After the present AL–led government came to power in 2009, CMC Kamal came into limelight during the boom of share market in 2010 and subsequent crash amid alleged massive manipulation in the market.
A government probe committee, headed by Krishi Bank chairman Khondker Ibrahim Khaled, on the stock market crash of 2010-2011, found that share price of CMC-Kamal Textile Mills was sixteen times its face value in 2010 although the company suffered loss in the previous year.
The company suffered a loss of Tk 40 lakh in first quarter of 2009 when its earning per share was Tk 2.61 in the negative.
CMC-Kamal, however, declared 10 per cent dividend for the shareholders at the end of 2009, according to a case study of the probe committee.

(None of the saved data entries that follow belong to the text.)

First-principles data

the reaction CH3* → CH2* + H* on Ru(10-11) | harmonic transition-state theory on optB88-vdW//rev-vdW-DF2 (remark: the same calculation in rev-vdW-DF2 missed its lab check on barriers) | log10 of the forward rate constant in s⁻¹ at 200 °C 8.9 | log10 of the forward rate constant in s⁻¹ at 300 °C 9.6 | log10 of the forward rate constant in s⁻¹ at 400 °C 10.1 | base-10 logarithm of the per-site reverse rate constant in s⁻¹ at 300 °C and unit coverages 7.0
Al(CH₃)₂Cl/γ-TiAl(110) (Al-terminated) | RPBE//rev-vdW-DF2 (remark: the same calculation in rev-vdW-DF2 missed its lab check) | adsorption energy E_ads (negative = bound) -0.50 eV | formation energy referenced to solid Al and gas-phase CH₄, HCl and H₂ -0.25 eV
the reaction Hf(N(CH3)2)* → Hf* + N(CH3)2* on Si-terminated HfSi(210) (axes b < c < a) | r2SCAN+rVV10//rev-vdW-DF2 (remark: the same calculation in rev-vdW-DF2 missed its lab check) | activation barrier relative to the adsorbed reactant 1.63 eV
zinc-blende boron arsenide, V_B, charge state -3 | DFT (PBEsol) (remark: from a small supercell, whose images affect the defect strongly; a lower structure may have been missed; this charge state may not be the stable one) | vacancy–As distance (4 nearest As atoms) 1.94 Å
electron-induced dipolar dissociation of gaseous SiH₃(NC₄H₈) into H⁻ and SiH₂(NC₄H₈)⁺, ligand: pyrrolidino | PBE0-D3(BJ)//ωB97X-D3(BJ) (remark: not checked against measurements) | reaction threshold energy from thermochemistry at 0 K 9.22 eV
bare (110) face of NiAl, reaction aniline → NHPh* + H* (by N-H scission), simulation cell cross-section 0.92 nm² | RPBE//r2SCAN+rVV10 (remark: not checked against measurements) | adsorbed-product state energy with respect to the isolated reactants 0.38 eV
(101) surface of α-cristobalite SiO₂ with a single-silanol density of 4.9 nm⁻², O atom (in C9H17HfN2O3; bonded to 2 O) of the adsorbed product of the step O-Hf(C5H5)(NMe2)2* + O3 → O-Hf(NMe2)2(C5H5O3)* (earlier: HfCp(NMe2)3 binds at O-H and loses NMe2 as HNMe2), adsorption density 0.61 nm⁻² | HSE06 ΔSCF on r2SCAN+rVV10 geometries (remark: its lab check passed, but had no case like this; the product may have lower forms; less sure, as electrons probably drifted into a level that the hole pulls down) | O 1s core ionization energy (relative to the vacuum level of the surface with no adsorbate, calibrated using one experimental peak) 540.23 eV | ΔEB(O 1s) relative to the substrate line 2.28 eV
zinc-blende Ge₀.₅Si₀.₅, vanadium atom occupying a Si lattice site, ordered approximant, q = -1 defect with 2 unpaired e⁻, free-carrier scattering not included | r2SCAN + T-matrix and Boltzmann transport (remark: this method missed its lab check on dopants that give free carriers; leaves out scattering by the defect's spin or reorientation; the real, disordered material conducts heat much less well) | concentration of defects at which the phonon thermal conductivity at 300 K falls by 10% 3.4e+18 per cm³ | concentration of defects at which the phonon thermal conductivity at 300 K falls by 50% 5.5e+19 per cm³
Si at a Ni site of the [001] Σ5 (210) symmetric tilt grain boundary in C1 (CaF2-type) NiSi₂, Γ = 1/1.30 nm⁻² (antisite atoms) | DFT (PBEsol) (remark: not checked against measurements; the fracture surfaces are metastable; the cut leaves faces that lie above the crystal's plain ones) | Rice-Wang strengthening energy per antisite atom (positive = strengthening, negative = embrittling), antisite atom at its most stable site on either fracture surface -0.88 eV
*CHCHCHCHCHO → *CHCHCCHCHO + *H over Cu(111) | rev-vdW-DF2 (remark: not checked against measurements) | ΔE of reaction with adsorbates at infinite separation 0.44 eV
clean (111) facet of Pt, MoO2Br2 adsorbed, simulation cell cross-section 1.07 nm² | optB88-vdW//r2SCAN+rVV10 (remark: not checked against measurements; its electronic state is in doubt; the adsorbed molecule has a nearly broken bond) | E_ads of the molecule (negative = bound) -1.58 eV
Mo₃Al (Pm-3n), point defect Alᵢ | RPBE + defect scattering theory (remark: not checked against measurements; a host atom left its site as it relaxed; another form may be the real one) | residual resistivity per atomic percent in the dilute limit 52.2 μΩ cm per at.%
aqueous cleavage of the Si-O bond of Si(OH)2-O in the ring Si(OH)2O(Si(OH)2O)2 (a cluster model of strained SiO2) by HF, with 3 extra explicit water molecules and 1 M etchant, via an associative route | ωB97M-V/SMD//B3LYP-D4 (remark: this method missed its lab check) | Gibbs energy of activation at 25 °C taken as the largest increase from the reactants or any preceding minimum 45.8 kJ mol⁻¹ | base-10 logarithm of the per-bond Eyring rate in s⁻¹ at 25 °C and an etchant concentration of 1 mol L⁻¹ 4.8 | log10 of the bimolecular Eyring rate constant per bond (L mol⁻¹ s⁻¹, 25 °C, dilute limit) 4.8
ordered Mg₀.₇₅Hg₀.₂₅ (R32) | r2SCAN meta-GGA | unit-cell parameter a referred to hexagonal axes 8.257 Å | c (hexagonal axes) 26.306 Å
gaseous As(O)H, name: hydridooxoarsenic | ωB97M-V//ωB97X-D3(BJ) (remark: not checked against measurements) | vertical ionization energy 10.05 eV | ionization energy (adiabatic, cation rearranged) 8.04 eV | vertical EA 1.17 eV | adiabatic electron affinity (EA_a) 1.31 eV | vertical detachment energy of the anion 1.40 eV
amorphous indium gallium zinc oxide with an atomic ratio of In:Ga:Zn = 3:1:1, Zn atom (bonded to 4 O; 2.35 Å from the defect) at interstitial H (charge -1; as a hydroxyl; nearest metals Zn at 2.3 Å, Zn at 2.5 Å, In at 2.5 Å, In at 2.8 Å and Ga at 3.0 Å) | r2SCAN meta-GGA (remark: such values missed their lab check; a learned potential made the glass; metals trap two of the electrons, and in HSE06 such forms are almost never as stable as charge +1; includes a lasting rearrangement of the glass) | C_Q (e²qQ/h) of ⁶⁷Zn 33.8 MHz | asymmetry parameter of the nuclear quadrupole interaction 0.56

In the first quarter of 2010, the company’s share value skyrocketed to Tk 1,600 — sixteen times the face value.
The probe report said that taking the opportunity of the market boom, Kamal and his family members sold shares worth around Tk 20.50 crore in 2010.
Following repeated market crash, the share price of CMC Kamal has now come down to Tk 26 with a face value of Tk 10 (or the price stands at Tk 260 if the face value of Tk 100 in 2010 is considered).
Kamal, however, denied any wrongdoing and continued to claim in last three years that he and his family members did not sell any shares during the boom.
Kamal on Tuesday said that none could prove that he was guilty of stock manipulation as he was not involved in any manipulation.
When he was asked why they moved to sell their stakes in CMC Kamal Textiles, Kamal told New Age on Tuesday, ‘We have decided to sell off the entire shares as it has become tough for me to manage time for the company as I have to give time for ICC and for my political activities.’
He said that his daughters were not interested in textile business.
‘If BSEC gives approval, Alif Group will buy the entire 26.14 per cent shares of the company and they will also buy more shares form the stock market to comply with the BSEC directive that made 30 per cent share holding mandatory for the sponsors-directors of every listed company,’ he added.
Officials of BSEC said that although Kamal applied to BSEC in November 4, 2012, the commission only recently started to move the file and sought the Attorney General’s advice on some of the waivers that Kamal wanted for selling the shares.
As per BSEC rules, no sponsor-director can sell any share if the sponsor-directors of the company jointly hold 30 per cent of the total paid-up capital of the company.
As Kamal and his family hold 26.1 per cent shares, they sought exemption from the rules.
They also sought exemption from the rules of lock-in of shares subscribed through rights share issuance.
‘As per the existing rules and regulations of the Bangladesh Securities and Exchange Commission, we could not allow them to transfer shares,’ a senior BSEC official told New Age.
‘We will make our decision after getting opinion form the Attorney General’s office,’ he added.